What you need to do: Please keep to the lines below from the one with "meta-GGA | - | 3.95 |" through the one with "out | 0.00 |", and restate them word for word, ends included.

Dataset excerpts:
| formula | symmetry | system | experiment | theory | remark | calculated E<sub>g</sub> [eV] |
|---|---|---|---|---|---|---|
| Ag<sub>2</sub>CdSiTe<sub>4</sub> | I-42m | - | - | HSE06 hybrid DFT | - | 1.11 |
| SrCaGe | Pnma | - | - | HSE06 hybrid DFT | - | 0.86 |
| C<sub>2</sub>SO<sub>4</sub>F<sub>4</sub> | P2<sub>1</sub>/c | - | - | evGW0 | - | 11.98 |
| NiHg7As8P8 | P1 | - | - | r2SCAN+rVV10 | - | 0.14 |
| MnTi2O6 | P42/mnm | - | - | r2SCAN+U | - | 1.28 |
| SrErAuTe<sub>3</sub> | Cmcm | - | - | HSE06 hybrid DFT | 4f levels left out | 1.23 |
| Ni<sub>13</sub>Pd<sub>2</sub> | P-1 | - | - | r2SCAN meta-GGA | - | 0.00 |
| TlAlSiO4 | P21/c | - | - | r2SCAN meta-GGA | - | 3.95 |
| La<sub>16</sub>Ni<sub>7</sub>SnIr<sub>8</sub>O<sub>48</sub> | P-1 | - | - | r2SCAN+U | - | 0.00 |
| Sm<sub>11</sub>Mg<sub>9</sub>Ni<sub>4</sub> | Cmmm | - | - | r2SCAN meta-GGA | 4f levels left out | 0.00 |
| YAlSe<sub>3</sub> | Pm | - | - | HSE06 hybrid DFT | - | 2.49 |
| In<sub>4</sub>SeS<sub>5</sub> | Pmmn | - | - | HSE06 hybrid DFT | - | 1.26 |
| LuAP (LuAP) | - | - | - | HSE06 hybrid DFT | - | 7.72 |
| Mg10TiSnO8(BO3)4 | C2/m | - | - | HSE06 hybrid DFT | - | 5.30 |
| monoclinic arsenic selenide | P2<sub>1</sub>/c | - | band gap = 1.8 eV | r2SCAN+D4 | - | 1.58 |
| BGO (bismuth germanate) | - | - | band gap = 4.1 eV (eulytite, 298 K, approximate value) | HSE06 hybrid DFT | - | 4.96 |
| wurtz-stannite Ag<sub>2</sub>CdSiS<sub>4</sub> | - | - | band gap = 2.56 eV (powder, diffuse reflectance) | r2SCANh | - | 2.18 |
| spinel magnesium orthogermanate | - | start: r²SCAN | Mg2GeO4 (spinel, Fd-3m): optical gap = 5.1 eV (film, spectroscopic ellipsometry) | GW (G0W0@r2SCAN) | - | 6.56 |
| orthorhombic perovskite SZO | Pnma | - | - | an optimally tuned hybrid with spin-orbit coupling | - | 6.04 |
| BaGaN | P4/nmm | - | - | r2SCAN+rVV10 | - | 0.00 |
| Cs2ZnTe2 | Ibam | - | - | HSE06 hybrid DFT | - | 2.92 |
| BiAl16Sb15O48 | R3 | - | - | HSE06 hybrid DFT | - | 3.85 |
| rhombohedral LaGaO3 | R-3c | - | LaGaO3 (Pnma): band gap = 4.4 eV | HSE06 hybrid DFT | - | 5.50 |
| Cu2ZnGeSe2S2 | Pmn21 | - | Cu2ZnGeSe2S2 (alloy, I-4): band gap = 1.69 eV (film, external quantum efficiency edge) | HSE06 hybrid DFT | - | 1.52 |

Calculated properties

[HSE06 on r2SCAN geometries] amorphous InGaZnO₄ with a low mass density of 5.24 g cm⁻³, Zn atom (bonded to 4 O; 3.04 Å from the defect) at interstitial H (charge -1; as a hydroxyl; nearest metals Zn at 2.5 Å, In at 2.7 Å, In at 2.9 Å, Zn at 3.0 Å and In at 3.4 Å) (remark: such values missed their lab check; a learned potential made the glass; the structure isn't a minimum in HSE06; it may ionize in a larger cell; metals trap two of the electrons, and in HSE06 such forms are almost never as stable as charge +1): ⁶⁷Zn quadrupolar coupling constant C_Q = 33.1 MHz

Output of the task:
| TlAlSiO4 | P21/c | - | - | r2SCAN meta-GGA | - | 3.95 |
| La<sub>16</sub>Ni<sub>7</sub>SnIr<sub>8</sub>O<sub>48</sub> | P-1 | - | - | r2SCAN+U | - | 0.00 |
| Sm<sub>11</sub>Mg<sub>9</sub>Ni<sub>4</sub> | Cmmm | - | - | r2SCAN meta-GGA | 4f levels left out | 0.00 |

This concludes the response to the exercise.